### Prompt
The lines from the start of the data up to and including the one with "electron affinity: 3.48 eV" should be returned exactly, and nothing else.

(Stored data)
○ ○ ○ ○ ○

DFT results

As4 O2 S3 Se1 [No. 8] / r2SCAN+D3(BJ) / ΔHf: -0.5 eV per atom
SrCa2Al [P4mm] / rMS-RPBEl (remark: doubtful: it includes the strain energy of another functional's geometry) / ΔHf: 0.0 eV per atom
Co1 Cu6 [No. 166] / DFT (r2SCAN) / ΔHf: 0.0 eV per atom
Fe1 Ir1 Ru1 Si1 [No. 216] / DFT (r2SCAN) / ΔHf: -0.4 eV per atom
Mn2 Rh1 Se8 V1 [No. 2] / r2SCAN+rVV10 (remark: doubtful: it includes the strain energy of another functional's geometry) / ΔHf: -0.6 eV per atom
La2InGaO6 [C2/m] / AM05 (remark: doubtful: it includes the strain energy of another functional's geometry) / ΔHf: -2.6 eV per atom
Ba1 Ga4 Pt2 Rh1 [No. 166] / BEEF-vdW (remark: doubtful: it includes the strain energy of another functional's geometry) / ΔHf: -0.6 eV per atom
C1 Ga1 Hf1 Ta1 [No. 164] / r2SCAN+SOC (remark: doubtful: it includes the strain energy of another functional's geometry) / ΔHf: -0.7 eV per atom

Calculated properties

According to GGA-PBEsol, Fe6Ru [C2/m] (+3% [010] uniaxial strain) has a d_max from Ru to its first coordination shell of 2.865 Å and a strain averaged over the two transverse directions of -0.781 %.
DFT results

Na₄Au₂CS (Amm2) by PW91 (remark: doubtful) → mean density of states in a window of roughly ±0.2 eV centred on E_F 0.048 states/eV per atom
CoAg (P-6m2), -2.4% uniaxial strain along [1-100] by SevenNet-0 (machine-learned potential) → volume 14.5 Å³ per atom
SiSn (R3m), under biaxial strain of -3% in the (0001) plane by DFT-PBE (remark: doubtful) → electron effective mass 0.21 m_0
SnSe₂ (Ibam) by DFT (LDA) → volume 29.0 Å³ per atom [experimental value: SnSe2 (P-3m1): volume = 25.74 Å³/atom (diffraction)]
In2PSb (P3m1) by MS2 (remark: doubtful: it includes the strain energy of another functional's geometry) → formation energy from the elements -0.09 eV per atom
ZnIn₂HfO₆ (R3̄) by DFT-PBE → formation energy from the elements -2.02 eV per atom
Ba2PCl (R-3m) by HSE06@PBE → calculated E_g^dir 1.698 eV
PtPdSi₂ (P4/mmm) by PET-OMat-S (machine-learned potential) → volume 14.4 Å³ per atom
Boltzmann equation in r2SCAN+U gives Co2 O4 V1 (P4₁, No. 76) (temperature: 300) a mean relative phonon linewidth at room temperature (r2SCAN+U) of 2.2 % and a proportion of κ_lat due to intermode phonon tunnelling at room temperature (Boltzmann transport, r²SCAN+U) of 5.59 %.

Calculated properties

## WTe2, sheet
DFT-r2SCAN results
electron affinity: 3.48 eV

## (10-10) Ga3PAs2 surface (P63mc, no. 186), 10.2 Å film
DFT-PBEsol results
electron affinity: 3.99 eV

## In2WO6 (P42/mnm), (001) surface, 9.6 Å film
DFT-r2SCAN results
electron affinity: 3.11 eV

## (11-20) ordered MgS0.5Se0.5 surface (R3m, no. 160), 14.2 Å film
HSE06@PBE results
electron affinity: 2.93 eV

## rutile MgF2 (P42/mnm), (001) surface, 9.3 Å film
PBE0@PBE results
electron affinity: 1.27 eV

## Ga4N3Cl3 (Cm, no. 8), nanosheet, 2 layers
PBE+D3(BJ) results
remark: doubtful
electron affinity: 5.18 eV

## (110) AgPS3 surface (C2/m, no. 12), 11.3 Å film
DFT-PBE results
electron affinity: 4.24 eV

## In6Se5S (Cm, no. 8), nanosheet, 2 layers
DFT (LDA) results
remark: doubtful
electron affinity: 4.85 eV

## ordered W0.5Mo0.5S2 (C2/m, no. 12), nanosheet, 1 layer
PBE+D3(BJ) results
electron affinity: 3.98 eV

## (010) Sc2TiSiO7 surface (Cm, no. 8), 4.3 Å film
PW91 results
electron affinity: 1.90 eV

## LaYGeI2 (R3m, no. 160), nanosheet, 1 layer
DFT (LDA) results
remark: doubtful
electron affinity: 4.81 eV

## CaFCl, nanosheet
DFT-PBE results
remark: doubtful
electron affinity: 2.66 eV

## calcium zinc bismuth fluoride CaZnBiF (P4/nmm, no. 129), (100) slab, 8.4 Å film
DFT (LDA) results
electron affinity: 2.78 eV

## (11-20) wurtzite GaP surface, 7.7 Å film
RPBE+D3 results
electron affinity: 3.67 eV
expt.: GaP (F-43m): electron affinity 4 eV (300 K)

## lanthanum aluminum oxide LaAlO3 (I4/mcm, no. 140), (100) slab, 5.4 Å film
DFT (LDA) results
electron affinity: 2.39 eV

## gallium aluminum arsenide GaAl2As3 (I-4m2, no. 119), (100) slab, 4.0 Å film
HSE06@PBE results
electron affinity: 3.46 eV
r2SCAN+rVV10 gives Mo adatom on free-standing single-layer 1H-MoS<sub>2</sub> under 4% biaxial tensile strain, with one S vacancy in the top face and one in the bottom face as close as possible (at its energetically most favourable site) a vertical distance from the sheet midplane of 1.31 Å, a Mo Bader charge of 0.34 e, a μ_Mo (Hirshfeld) of 0.00 μ_B, a total spin moment M<sub>tot</sub> of 0 μ_B, a d<sub>min</sub>(Mo-Mo) of 2.40 Å and a minimum Mo–S distance of 2.67 Å.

GAM run on MgPdGa in Pnma, No. 62, (010) surface, 4.2 Å film (remark: doubtful: it includes the strain energy of another functional's geometry) finished: surface energy = 1.0 J/m²
optB86b-vdW run on BaCu4P2 in C2/m, (110) surface, 11.4 Å film (remark: doubtful: it includes the strain energy of another functional's geometry) finished: surface energy = 1.1 J/m²
DFT (PBEsol) run on Au5In2Sb2 in P-3m1, (0001) surface, 13.6 Å film finished: surface energy = 1.0 J/m²
DFT (LDA) run on Ga2SSe2 in Cm, No. 8, (010) surface, 11.3 Å film (remark: doubtful: it includes the strain energy of another functional's geometry) finished: surface energy = 0.4 J/m²
hybrid DFT (HSE06) run on W4Mo4Cr in Fmmm, No. 69, (010) surface, 18.7 Å film (remark: doubtful: it includes the strain energy of another functional's geometry) finished: surface energy = 3.6 J/m²
hybrid DFT (HSE06) run on BaAg2 in P6/mmm, No. 191, (11-20) surface, 7.2 Å film (remark: doubtful: it includes the strain energy of another functional's geometry) finished: surface energy = 0.6 J/m²
PET-OMat-S+D3(BJ) (machine-learned potential) run on In3GaAl2N6 in C2, No. 5, (100) surface, 9.9 Å film finished: surface energy = 2.0 J/m²
hybrid DFT (HSE06) run on Mg3BN3 in P4/mmm, No. 123, (110) surface, 8.7 Å film finished: surface energy = 0.8 J/m²
r²SCAN+rVV10 run on TiV2Cr in P4/mmm, No. 123, (110) surface, 8.3 Å film finished: surface energy = 2.6 J/m²
hybrid DFT (HSE06) run on ordered In0.25Ga0.75 in I4/mmm, No. 139, (100) surface, 4.1 Å film (remark: doubtful: it includes the strain energy of another functional's geometry) finished: surface energy = 0.6 J/m²
optB88-vdW run on BaPt4Si4 in I4/m, No. 87, (001) surface, 9.2 Å film (remark: doubtful: it includes the strain energy of another functional's geometry) finished: surface energy = 1.1 J/m²
DFT (r2SCAN) run on Pt8Ag in I4/mmm, No. 139, (100) surface, 10.1 Å film finished: surface energy = 2.0 J/m²
SevenNet-0 (machine-learned potential) run on Co3Si in I4/mcm, (101) surface, 6.0 Å film (remark: doubtful) finished: surface energy = 1.7 J/m²
DFT (r2SCAN) run on Tl2HfSe3 in P21/m, (010) surface, 7.9 Å film finished: surface energy = 0.3 J/m²
DFT (PBEsol) run on Hf2NiGeSi in C2/m, (010) surface, 7.7 Å film finished: surface energy = 2.5 J/m²
DFT (PBEsol) run on MgZn3SeTe3 in Cm, No. 8, (010) surface, 6.4 Å film finished: surface energy = 0.3 J/m²
HSEsol run on Ti2NbGe6 in C222, No. 21, (001) surface, 20.2 Å film (remark: doubtful: it includes the strain energy of another functional's geometry) finished: surface energy = 2.0 J/m²
DFT (r2SCAN) run on La2Ni2Ga in Cmmm, No. 65, (100) surface, 3.9 Å film finished: surface energy = 1.0 J/m²
hybrid DFT (HSE06) run on UB12 in Fm-3m, No. 225, (001) surface, 11.1 Å film (remark: doubtful: it includes the strain energy of another functional's geometry) finished: surface energy = 4.2 J/m²
hybrid DFT (HSE06) run on YbPd2Si in Pnma, No. 62, (010) surface, 3.4 Å film (remark: doubtful: it includes the strain energy of another functional's geometry) finished: surface energy = 1.3 J/m²
hybrid DFT (HSE06) run on MnCu3Al6 in P3m1, No. 156, (11-20) surface, 4.1 Å film (remark: doubtful: it includes the strain energy of another functional's geometry) finished: surface energy = 1.0 J/m²
DFT (PBEsol) run on Rh3Ga in I4/mmm, No. 139, (100) surface, 3.8 Å film finished: surface energy = 2.3 J/m²
DFT (r2SCAN) run on GdMn2Si2 in I4/mmm, (100) surface, 3.9 Å film finished: surface energy = 1.7 J/m²
hybrid DFT (HSE06) run on Cs2GeCl5Br in I4mm, No. 107, (100) surface, 3.7 Å film finished: surface energy = 0.1 J/m²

{"formula": "C₂₄H₂₄MnN₆O₈S₂", "sg": "P-1", "xc": "r²SCAN+rVV10", "magnetic moment [μB per atom]": 0.08}
{"formula": "FrVMo2O8", "sg": "P-3m1", "xc": "r²SCAN+U", "magnetic moment [μB per atom]": 0.00}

Computed values

[vdW-DF2] Cd4 Hg1 S1 Se4 (Imm2) (remark: doubtful: it includes the strain energy of another functional's geometry): formation energy per atom = -0.46 eV atom⁻¹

| Formula | Space group | Case | Functional | Remark | Result | measured |
|---|---|---|---|---|---|---|
| BaBrI | F-43m | at 4 GPa | DFT-PBE | - | average volume per atom 38.6 Å^3/atom | - |
| CuPt-ordered In0.5Ga0.5As | R3m, no. 160 | - | MACE-MPA-0 (machine-learned potential) | - | elastic constant C44 20.41 GPa; Voigt-Reuss-Hill Poisson ratio ν_VRH 0.312; estimated Vickers hardness (empirical correlation) 3.459 GPa; polycrystalline longitudinal sound velocity 4.023 km/s; transverse sound velocity vt of the polycrystalline aggregate 2.104 km/s; θD from the mean sound velocity 234.1 K | - |
| demicheleite-(Cl) (BiSCl) | - | - | PBE+D3(BJ) | without LO-TO splitting | highest Γ-point phonon frequency 294 1/cm | - |
| BiSb3Te6 | - | atomically thin sheet, +2% in-plane biaxial strain | RPBE+D3 | - | electron affinity (EA) 4.31 eV | - |
| L12 Pt3Sn | - | ε_biax = -2.25% in the (110) plane | PET-OMAD-S (machine-learned potential) | - | average volume per atom 15.8 Å^3/atom | unstrained Pt3Sn (Pm-3m): volume = 16.00 Å³/atom (diffraction) |
| NiSnV2O8 | C2/m | - | DFT (LDA) | doubtful | electron effective mass 2.85 m0 | - |
| Fe3PtB4 | Pm | on the lattice of Fe3CoB4 | DFT-PBEsol | - | net magnetization 0.26 μB/atom | - |
| SnMoS4 | P2/m, no. 10 | - | DFT (LDA) | - | electronic density of states near the Fermi level (within about 0.2 eV) 0.411 states/eV per atom | - |
| MoRuSi | F-43m, no. 216 | - | DFT-PBE | doubtful | electronic density of states near the Fermi level (within about 0.2 eV) 0.128 states/eV per atom | - |
| GaSb3Se3Te3 | Cm, no. 8 | with the lattice vectors of ScSb3Se3Te3 | PBE+D3(BJ) | - | average nearest-neighbor distance ⟨dNN⟩ 2.665 angstrom; average of the 5 shortest interatomic distances from the Ga site 2.770 angstrom | - |
| Zr2WMoN4 | Cm | +1% biaxial strain in the (001) plane | DFT-r2SCAN | - | largest Zr–ligand distance in the first coordination shell 2.347 angstrom; εzz (z normal to the (001) plane) -0.621 % | - |
| InNbCS | R3m, no. 160 | - | PET-OMat-S (machine-learned potential) | - | elastic constant C44 29.83 GPa; Voigt-Reuss-Hill Poisson ratio ν_VRH 0.193; polycrystalline longitudinal sound velocity 4.492 km/s; transverse sound velocity vt of the polycrystalline aggregate 2.771 km/s; θD from the mean sound velocity 348.3 K | - |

○ ○ ○ ○ ○

### Expected answer
DFT results

As4 O2 S3 Se1 [No. 8] / r2SCAN+D3(BJ) / ΔHf: -0.5 eV per atom
SrCa2Al [P4mm] / rMS-RPBEl (remark: doubtful: it includes the strain energy of another functional's geometry) / ΔHf: 0.0 eV per atom
Co1 Cu6 [No. 166] / DFT (r2SCAN) / ΔHf: 0.0 eV per atom
Fe1 Ir1 Ru1 Si1 [No. 216] / DFT (r2SCAN) / ΔHf: -0.4 eV per atom
Mn2 Rh1 Se8 V1 [No. 2] / r2SCAN+rVV10 (remark: doubtful: it includes the strain energy of another functional's geometry) / ΔHf: -0.6 eV per atom
La2InGaO6 [C2/m] / AM05 (remark: doubtful: it includes the strain energy of another functional's geometry) / ΔHf: -2.6 eV per atom
Ba1 Ga4 Pt2 Rh1 [No. 166] / BEEF-vdW (remark: doubtful: it includes the strain energy of another functional's geometry) / ΔHf: -0.6 eV per atom
C1 Ga1 Hf1 Ta1 [No. 164] / r2SCAN+SOC (remark: doubtful: it includes the strain energy of another functional's geometry) / ΔHf: -0.7 eV per atom

Calculated properties

According to GGA-PBEsol, Fe6Ru [C2/m] (+3% [010] uniaxial strain) has a d_max from Ru to its first coordination shell of 2.865 Å and a strain averaged over the two transverse directions of -0.781 %.
DFT results

Na₄Au₂CS (Amm2) by PW91 (remark: doubtful) → mean density of states in a window of roughly ±0.2 eV centred on E_F 0.048 states/eV per atom
CoAg (P-6m2), -2.4% uniaxial strain along [1-100] by SevenNet-0 (machine-learned potential) → volume 14.5 Å³ per atom
SiSn (R3m), under biaxial strain of -3% in the (0001) plane by DFT-PBE (remark: doubtful) → electron effective mass 0.21 m_0
SnSe₂ (Ibam) by DFT (LDA) → volume 29.0 Å³ per atom [experimental value: SnSe2 (P-3m1): volume = 25.74 Å³/atom (diffraction)]
In2PSb (P3m1) by MS2 (remark: doubtful: it includes the strain energy of another functional's geometry) → formation energy from the elements -0.09 eV per atom
ZnIn₂HfO₆ (R3̄) by DFT-PBE → formation energy from the elements -2.02 eV per atom
Ba2PCl (R-3m) by HSE06@PBE → calculated E_g^dir 1.698 eV
PtPdSi₂ (P4/mmm) by PET-OMat-S (machine-learned potential) → volume 14.4 Å³ per atom
Boltzmann equation in r2SCAN+U gives Co2 O4 V1 (P4₁, No. 76) (temperature: 300) a mean relative phonon linewidth at room temperature (r2SCAN+U) of 2.2 % and a proportion of κ_lat due to intermode phonon tunnelling at room temperature (Boltzmann transport, r²SCAN+U) of 5.59 %.

Calculated properties

## WTe2, sheet
DFT-r2SCAN results
electron affinity: 3.48 eV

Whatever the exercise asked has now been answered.